David Vance, spokesperson for the good government group Common Cause, says that his biggest concern is how the order will affect campaign finance rules. He's worried that the section telling the IRS to go easy on churches and religious institutions that endorse political candidates could lead to the line between political organization and charities disappearing entirely.
His interpretation is that the order will allow big-money donors to funnel their money through nakedly political charities and religious groups while getting a tax deduction for it. Although it was signed under the guise of "religious freedom," Vance says that it has little to nothing to do with that.
"The order itself may not be all that much in terms of its text but if you are an agency that has been badgered, harassed, and had your budget slashed by Congress like the IRS in recent years, it sends a pretty clear message to steer clear of enforcing the law," he told me.
Like many of Trump's orders, it was a little more toothless than its announcement made it seem.
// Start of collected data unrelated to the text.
Ordering F3-566 (P1). The loss function of the mean permittivity, as fast electrons would see it at small angles, moved up by 1.00 eV to HSE06's gap, smoothed by 0.1 eV.

| Peak (eV) | −Im(1/ε) | ε₁ there | ε₂ there |
| --- | --- | --- | --- |
| 23.24 | 2.63 | 0.14 | 0.32 |

A free-standing film of thickness d passes the share |(1 − r²) e^(iδ) / (1 − r² e^(2iδ))|² of the light, with r = (√ε − 1)/(√ε + 1) and δ = 2π √ε d/λ. The table gives it in %, for the mean permittivity.

| Wavelength (nm) | 50 nm | 200 nm | 1000 nm |
| --- | --- | --- | --- |
| 193 | 4.9 | 0.0 | 0.0 |
| 248 | 13.5 | 0.1 | 0.0 |
| 355 | 28.6 | 2.2 | 0.0 |
| 405 | 32.2 | 5.1 | 0.0 |
| 486 | 42.9 | 29.7 | 0.5 |
| 589 | 45.8 | 23.3 | 0.4 |
| 656 | 44.9 | 22.8 | 0.4 |
| 1064 | 69.6 | 93.0 | 50.6 |
| 1550 | 84.7 | 55.4 | 99.8 |
| 2500 | 93.6 | 58.6 | 81.2 |

Ordering F3-566 (P1). The transmittance of free-standing films of fine grains, with their interference fringes, moved up by 1.00 eV to HSE06's gap. Yellow marks the visible range.

#### Refractive index

Under the gap the principal indices are the roots of the tensor's eigenvalues, and the birefringence is the greatest less the least. The lattice's part, which lowers the index in the infrared, is left out.

| Wavelength (nm) | Least | Middle | Greatest | Mean | Birefringence |
| --- | --- | --- | --- | --- | --- |
| 1064 | 2.285 | 2.371 | 2.611 | 2.422 | 0.326 |
| 1550 | 2.216 | 2.303 | 2.414 | 2.311 | 0.199 |
| 2500 | 2.192 | 2.278 | 2.371 | 2.281 | 0.179 |
| 5000 | 2.183 | 2.268 | 2.355 | 2.269 | 0.172 |

Ordering F3-566 (P1). The three principal refractive indices where the crystal doesn't absorb by direct transitions, moved up by 1.00 eV to HSE06's gap. The lattice's part is left out.

Up to 0.99 eV the mean permittivity fits Sellmeier's form n² = 4.3749 + 0.7614 λ²/(λ² − 0.52091), with λ in µm, and misses by 6.9e-04 as a root mean square. From it come the group index, n − λ dn/dλ, and the dispersion of the group velocity, λ³/(2πc²) d²n/dλ². The lattice's part, which turns the dispersion negative in the infrared, is left out.

| Wavelength (nm) | Index | Group index | Dispersion (fs²/mm) |
| --- | --- | --- | --- |
| 1550 | 2.312 | 2.429 | 1296 |
| 2500 | 2.282 | 2.315 | 491 |

#### As a solar absorber

A film of thickness d with a mirror behind it absorbs the share 1 − exp(−2αd) of each energy in the standard spectrum AM1.5G (ASTM G173, 1000 W/m²), which gives its short-circuit current J. Its dark current is taken as the emission of a perfect absorber with its gap of 1.2986 eV, without spin–orbit coupling, at 300 K: J₀ = 2πq (kT)³ (x² + 2x + 2) exp(−x)/(h³c²) = 1.10e-16 mA/cm², with q the electron's charge and x the gap over kT. So a weak edge lowers the current, and isn't allowed to raise the open-circuit voltage, V = kT ln(J/J₀ + 1)/q. The efficiency is the greatest power on the diode's curve, J × V × the fill factor, over the sunlight's. All the sunlight above the gap would give 35.9 mA/cm² and 33.1%, which is Shockley and Queisser's limit. Defects, reflection and transport are left out.

| Thickness (nm) | J (mA/cm²) | Share of the light above the gap (%) | V (V) | Fill factor | Efficiency (%) |
| --- | --- | --- | --- | --- | --- |
| 50 | 13.53 | 38 | 1.017 | 0.884 | 12.2 |
| 100 | 21.32 | 59 | 1.029 | 0.885 | 19.4 |
| 200 | 29.18 | 81 | 1.037 | 0.885 | 26.8 |
| 500 | 34.63 | 97 | 1.042 | 0.886 | 31.9 |
| 1000 | 35.28 | 98 | 1.042 | 0.886 | 32.6 |
| 2000 | 35.32 | 99 | 1.042 | 0.886 | 32.6 |
| 5000 | 35.32 | 99 | 1.042 | 0.886 | 32.6 |

Ordering F3-566 (P1). An ideal solar cell's efficiency against the film's thickness, with two passes of the light and a perfect absorber's dark current.

#### Error bars

Each value was found again from the coarser mesh's spectrum, and with the gap raised by its own error bar. Its error bar is the root of the sum of the two changes' squares. That covers the sampling of the Brillouin zone alone. The last column has each value with r²SCAN+rVV10+U's own gap, and so shows how much it hangs on the functional. Neither covers excitons, local fields or the lattice's motion.

|  | Finer mesh | Coarser mesh | Gap raised by its error bar | ± | Shifted by 0.77 eV | With no shift |
| --- | --- | --- | --- | --- | --- | --- |
| Mean electronic permittivity after the shift | 5.135 | 5.190 | 5.128 | 0.056 | 5.342 | 6.541 |
| Least principal permittivity | 4.754 | 4.784 | 4.747 | 0.031 | 4.923 | 5.825 |
| Greatest principal permittivity | 5.525 | 5.631 | 5.516 | 0.107 | 5.780 | 7.446 |
| Mean index at 1064 nm | 2.4222 | 2.4833 | 2.4147 | 0.0616 | – | – |
| Birefringence at 1064 nm without local fields | 0.3260 | 0.5037 | 0.3158 | 0.1781 | – | – |
| Energy at which absorption first reaches 1 per µm (eV) | 1.328 | 1.326 | 1.335 | 0.008 | 1.096 | 0.410 |
| Absorption 0.5 eV above the least direct gap (1/µm) | 4.91 | 5.02 | 4.93 | 0.11 | 4.25 | 2.11 |
| Absorption 1 eV above the least direct gap (1/µm) | 4.37 | 3.77 | 4.40 | 0.60 | 3.91 | 2.39 |
| Ideal solar efficiency of a 500 nm film (%) | 31.94 | 31.59 | 32.10 | 0.39 | 30.75 | – |
| Ideal solar efficiency of a 2 µm film (%) | 32.59 | 32.59 | 32.71 | 0.12 | 31.67 | – |
| Solar limit of a perfect absorber with the same gap (%) | 33.10 | 33.10 | 33.24 | 0.14 | 32.14 | – |
| Reflectance at 589 nm (%) | 15.28 | 14.78 | 15.28 | 0.50 | 15.93 | 18.80 |

The error bar of HSE06's gaps is the 0.0095 eV between its two meshes, and covers the mesh alone.

### Means over the orderings

The weights are scaled to add to one: 0.504, 0.335 and 0.161. The spread is the weighted standard deviation, and the error bar is the weighted mean of the orderings' own.

|  | F3-15 (P1) | F3-262 (P1) | F3-566 (P1) | Weighted mean | Spread |
| --- | --- | --- | --- | --- | --- |
| Gap in r²SCAN+rVV10+U (eV) | 0.42 | 0.41 | 0.30 | 0.39 | 0.04 |
| Least direct gap in r²SCAN+rVV10+U (eV) | 0.52 | 0.54 | 0.33 | 0.50 | 0.08 |
| Gap in HSE06 (eV) | 1.25 | 1.32 | 1.30 | 1.28 ± 0.01 | 0.03 |
| Least direct gap after the shift (eV) | 1.36 | 1.45 | 1.33 | 1.38 ± 0.01 | 0.05 |
| Change of the gap by spin–orbit coupling (eV) | -0.30 | 0.04 | 0.10 | -0.12 | 0.18 |
| Gap in HSE06 with r²SCAN+U's spin–orbit change (eV) | 0.95 | 1.36 | 1.40 | 1.16 ± 0.01 | 0.21 |
| Mean electronic permittivity after the shift | 5.11 | 5.05 | 5.14 | 5.09 ± 0.02 | 0.03 |
| Most that the missing bands could add to it, by the sum rule | 0.19 | 0.19 | 0.19 | 0.19 | 0.00 |
| Least principal permittivity | 4.71 | 4.63 | 4.75 | 4.69 ± 0.03 | 0.05 |
| Greatest principal permittivity | 5.49 | 5.38 | 5.53 | 5.46 ± 0.03 | 0.06 |
| Mean permittivity with no shift | 6.01 | 6.00 | 6.54 | 6.09 | 0.20 |
| Mean index at 1064 nm | 2.361 | 2.331 | 2.422 | 2.361 ± 0.013 | 0.030 |
| Birefringence at 1064 nm without local fields | 0.236 | 0.209 | 0.326 | 0.241 ± 0.043 | 0.039 |
| Energy at which absorption first reaches 1 per µm (eV) | 1.38 | 1.47 | 1.33 | 1.40 ± 0.01 | 0.05 |
| Absorption 0.5 eV above the least direct gap (1/µm) | 3.0 | 3.4 | 4.9 | 3.4 ± 0.3 | 0.7 |
| Absorption 1 eV above the least direct gap (1/µm) | 5.1 | 6.3 | 4.4 | 5.4 ± 0.4 | 0.7 |
| Ideal solar efficiency of a 500 nm film (%) | 28.3 | 27.2 | 31.9 | 28.5 ± 0.2 | 1.6 |
| Ideal solar efficiency of a 2 µm film (%) | 30.1 | 28.8 | 32.6 | 30.1 ± 0.1 | 1.2 |
| Solar limit of a perfect absorber with the same gap (%) | 33.0 | 33.4 | 33.1 | 33.2 ± 0.1 | 0.1 |
| Reflectance at 589 nm (%) | 17.6 | 16.3 | 15.3 | 16.8 ± 0.5 | 0.9 |

The mean ε₂ of each ordering, with the weight that it stands for at 300 K, and their weighted mean, smoothed by 0.05 eV (left), and each one's absorption near its edge (right). Any shift is each ordering's own.

### Limits

The least gap is 0.11 eV under the least direct one, and absorption between the two, which needs a phonon, a turned spin or both, is left out.

The shift rests on HSE06. Another hybrid can give another gap, which the error bars don't cover.

Local fields differ between the axes, so they can change the birefringence by far more than its error bar here. A self-consistent response to a field includes them, and this spectrum doesn't.

Gaussians at a few k-points give the absorption just above the edge as separate bumps, and what they spill under the least direct gap is cut from ε₂ but kept in ε₁. So the onset and any thin film's efficiency are rough.

Transitions within an open shell (d–d or f–f), which are weak but can set a crystal's colour, aren't described by independent electrons. Nor are the multiplets and the pull of a hole left in such a shell, so an edge that starts on one is rough.

```

mean index at 1064 nm: 2.368, not 2.361 (0.3% more)
local fields are still left out, and the other values, tables and pictures keep the first bands
wall time: 2181 s on 16 CPU cores (AMD EPYC)
```

Not in the ±: the run with spin–orbit coupling ended with another net spin moment than the run without it (18.9 μB against 21.0 in F3-15; 18.9 μB against 21.0 in F3-262; 18.3 μB against 21.0 in F3-566), so the gap's change includes a change of the spins, and is unreliable.

Further known sources of error: the limited number of empty bands.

At bottom, it simply instructs various agencies to go easier on religious institutions—as French noted, it doesn't remove regulations restricting the political activities of churches or those requiring insurance plans to provide contraception coverage.
Shortly after it was signed, ACLU executive director Anthony Romero said the order would use religion to discriminate, and that his organization would be suing Trump over it. By late afternoon, though, it seems like the organization had changed its tune, possibly after reading it again.
"Today's executive order signing was an elaborate photo-op with no discernible policy outcome," it said in a statement late Thursday. "After careful review of the order's text we have determined that the order does not meaningfully alter the ability of religious institutions or individuals to intervene in the political process."